_TEXT PROVIDED_.
-------

Code Monkey home page Code Monkey logo

pg-collectd's Introduction

ci

pg-collectd

pg-collectd provides an alternative and opinionated postgres collectd writer plugin, where flexibility is traded in for performance and ease of use. A quick rundown.

  • No dependencies (other than collectd). pg-collectd utilizes the (unofficial) collectd rust plugin for low cost binding to collectd's C API. The pure rust postgres driver is statically compiled into the plugin. No need to rely on libpq.
  • Simplified insertion as the data is expanded and denormalized, so instead of writing a function that receives an array of values / identifiers, these are expanded so everything fits into a single table and columns contain single values (not arrays).
  • a 4x reduction in db cpu usage compared to using collectd's default postgres writer + setup (a conservative estimate)

-------

_WORK INSTRUCTION_. Check these statements against the pg-collectd introduction, answering yes or no for each and quoting exactly the words that decide it: (a) pg-collectd has to rely on libpq; (b) the postgres driver is statically compiled into the plugin; (c) the columns of the table hold arrays.

_COLLECTED MATERIAL_.

-------

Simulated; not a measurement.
{"formula": "La4MnSi3O13", "space_group": "P6_3", "property": "relaxed structure and formation energy", "method": {"name": "r²SCAN+U (U = 1.7 eV on Mn)", "program": "dft", "known_error": "On oxides and halides with a U in our tests, it missed measured formation enthalpies by 0.03 eV per atom and volumes by 1% on average. Its competing phases and elements may have used any of our builds. Put on one zero, their energies agreed within 0.13 meV per atom in nine of ten, but about one magnetic run in fifty ended in another state."}, "notes": ["A learned potential took the relaxation's first steps, and DFT finished it. No distortion of lower symmetry was looked for, except any that an order of spins or orbitals brings, so the crystal may be unstable against one.", "The hull is built from a list of measured and predicted phases of these elements, in the same method. Most of those were relaxed by a learned potential and then loosely by DFT, which in a few left the potential's cell as it was.", "The energies of the metals with a U, and of O₂, F₂ and Cl₂, each have a shift that is fitted to measured formation enthalpies.", "A label such as La1 counts that element's sites, in the structure's order.", "The formation energy is relative to double hcp La, Mn's fitted energy, diamond Si and O₂'s fitted energy.", "Our list of phases has no other structure of this formula, so none was compared.", "In our tests on oxides of divalent Mn or Ni, the gap in r²SCAN with a U was mostly too narrow, by up to 1.8 eV.", "r²SCAN+U can choose the wrong magnetic order, or give one to a crystal that really has none."], "caution": "Some of these results are doubtful; see the notes after them.", "values": {"formation_energy_eV_per_atom": -3.493, "energy_above_hull_meV_per_atom": 0, "band_gap_eV": 4.43, "gap_is_direct": false, "least_direct_gap_eV": 4.49, "density_g_per_cm3": 5.34, "volume_Å3_per_atom": 13.36, "magnetic_order": "ferromagnetic", "kind_of_order_is_decided_in_this_method": false, "net_moment_μB_per_formula_unit": 5.0, "dimensions_of_bonding": 3, "is_polar": true, "nearest_neighbours_Å": {"Si–O": 1.62, "Mn–O": 2.24, "La–O": 2.32}, "neighbours": {"La1": "9 O (3 at 2.55, 3 at 2.56 and 3 at 2.63 Å)", "La2": "8 O at 2.32 to 2.93 Å [2 more O at 3.56 to 3.63 Å]", "Mn": "6 O (3 at 2.24 and 3 at 2.29 Å) [distorted MnO₆ trigonal prism]", "Si": "4 O (1 at 1.62, 1 at 1.63 and 2 at 1.64 Å) [SiO₄ tetrahedron, angles 104 to 114°]", "O1": "3 La at 2.32 Å", "O2": "1 Si at 1.64 Å and 3 La (1 at 2.44, 1 at 2.50 and 1 at 2.93 Å)", "O3": "1 Si at 1.64 Å and 3 La (1 at 2.44, 1 at 2.55 and 1 at 2.72 Å)", "O4 and O5": "1 Si at 1.62 to 1.63 Å, 1 Mn at 2.24 to 2.29 Å and 2 La at 2.56 to 2.80 Å"}, "shortest_distances_of_other_pairs_Å": {"La–Si": 3.23, "Mn–Si": 3.29, "La–Mn": 3.5, "La–La": 3.94}, "lowest_mixture_of_other_formulas": [{"formula": "La2Si2O7", "space_group": "P-1", "share_of_atoms": 0.524, "formation_energy_eV_per_atom": -3.584, "structure_is_from": "the Materials Project"}, {"formula": "La2SiO5", "space_group": "P2_1/c", "share_of_atoms": 0.381, "formation_energy_eV_per_atom": -3.696, "structure_is_from": "the Materials Project"}, {"formula": "MnO", "space_group": "Fm-3m", "share_of_atoms": 0.095, "formation_energy_eV_per_atom": -1.97, "structure_is_from": "the Materials Project"}], "energy_above_that_mixture_meV_per_atom": -20}, "structure": {"cell": {"a": 9.596, "c": 7.036}, "sites": [["La", "2b", "1/3", "2/3", 0], ["La", "6c", 0.0159, 0.2444, 0.2539], ["Mn", "2b", "1/3", "2/3", 0.4968], ["Si", "6c", 0.0291, 0.4046, 0.7565], ["O", "2a", 0, 0, 0.3213], ["O", "6c", 0.0541, 0.2971, 0.594], ["O", "6c", 0.1099, 0.3769, 0.9472], ["O", "6c", 0.1318, 0.597, 0.7152], ["O", "6c", 0.163, 0.6661, 0.2797]], "relaxed_in": "r²SCAN+U (U = 1.7 eV on Mn)", "before_relaxation": {"source": "a guess, made by putting other elements into another crystal's structure, and relaxing or resizing it with learned potentials", "space_group": "P6_3", "cell": {"a": 9.62, "c": 7.039}, "sites": [["La", "2b", "1/3", "2/3", 0], ["La", "6c", 0.0136, 0.2436, 0.2502], ["Mn", "2b", "1/3", "2/3", 0.4931], ["Si", "6c", 0.0295, 0.4061, 0.7546], ["O", "2a", 0, 0, 0.3163], ["O", "6c", 0.0522, 0.2977, 0.5916], ["O", "6c", 0.1094, 0.3774, 0.946], ["O", "6c", 0.135, 0.5983, 0.713], ["O", "6c", 0.1607, 0.6602, 0.2801]]}}, "notes_on_the_results": {"notes": ["The lowest orders that were compared lie within 1 meV per magnetic atom of each other, so in this method the crystal would order only below about 10 K, if at all, unless other pairs of spins couple more strongly.", "Through its 9 O, La1 shares faces with 2 Mn, edges with 6 La and 3 Si, and corners with 3 Si. Through its 8 O, La2 shares edges with 6 La and 2 Si, and corners with 2 La, 2 Mn and 3 Si. Through its 6 O, Mn shares faces with 2 La, and corners with 6 La and 6 Si. Through its 4 O, Si shares edges with 3 La, and corners with 4 La and 2 Mn.", "The relaxed crystal is itself among the listed phases, one built by analogy with a form of CaLa₄Si₃O₁₃.", "The magnetic order is undecided, since the lowest states are too close to rank with confidence.", "The gap depends on the order: in r²SCAN+U and on the same k-points, another state, with opposed spins and no net moment, has a gap that is 0.08 eV wider.", "Occupations of the d shells' natural orbitals, out of 1 for each spin, with U = 1.7 eV on Mn: Mn, majority 1.00 × 2, 0.99 × 3 and minority 0.07 × 2, 0.03 × 2, 0.02.", "The band gap is indirect, from M to Γ. Both edges of the gap belong to the majority spin. The least direct gap within one spin lies at Γ."]}, "run_times": {"relaxation_and_ground_state": ["The learned potential PET-OMat, first guess at the structure, which DFT may not use (42 atoms): 16 s on 4 vCPUs (AMD EPYC).", "r²SCAN+U single point, 9 runs (spin-polarised): from 14 s (42 atoms, 36 k-points, light settings) to 60 s (84 atoms, 32 k-points, light settings) on 16 vCPUs (AMD EPYC), summing to 4.6 min.", "r²SCAN+U relaxation (42 atoms, 36 k-points, spin-polarised, 6 steps): 49 s on 16 vCPUs (AMD EPYC).", "r²SCAN+U single point with band energies, 2 runs (42 atoms, 96 k-points, spin-polarised): 59 s (bands at 24 k-points) and 1.8 min (bands at 48 k-points) on 16 vCPUs (AMD EPYC).", "Together these used 2.2 vCPU-hours."]}}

-------

_TASK RESULT_.
(a) No: "No need to rely on libpq."
(b) Yes: "The pure rust postgres driver is statically compiled into the plugin."
(c) No: "columns contain single values (not arrays)"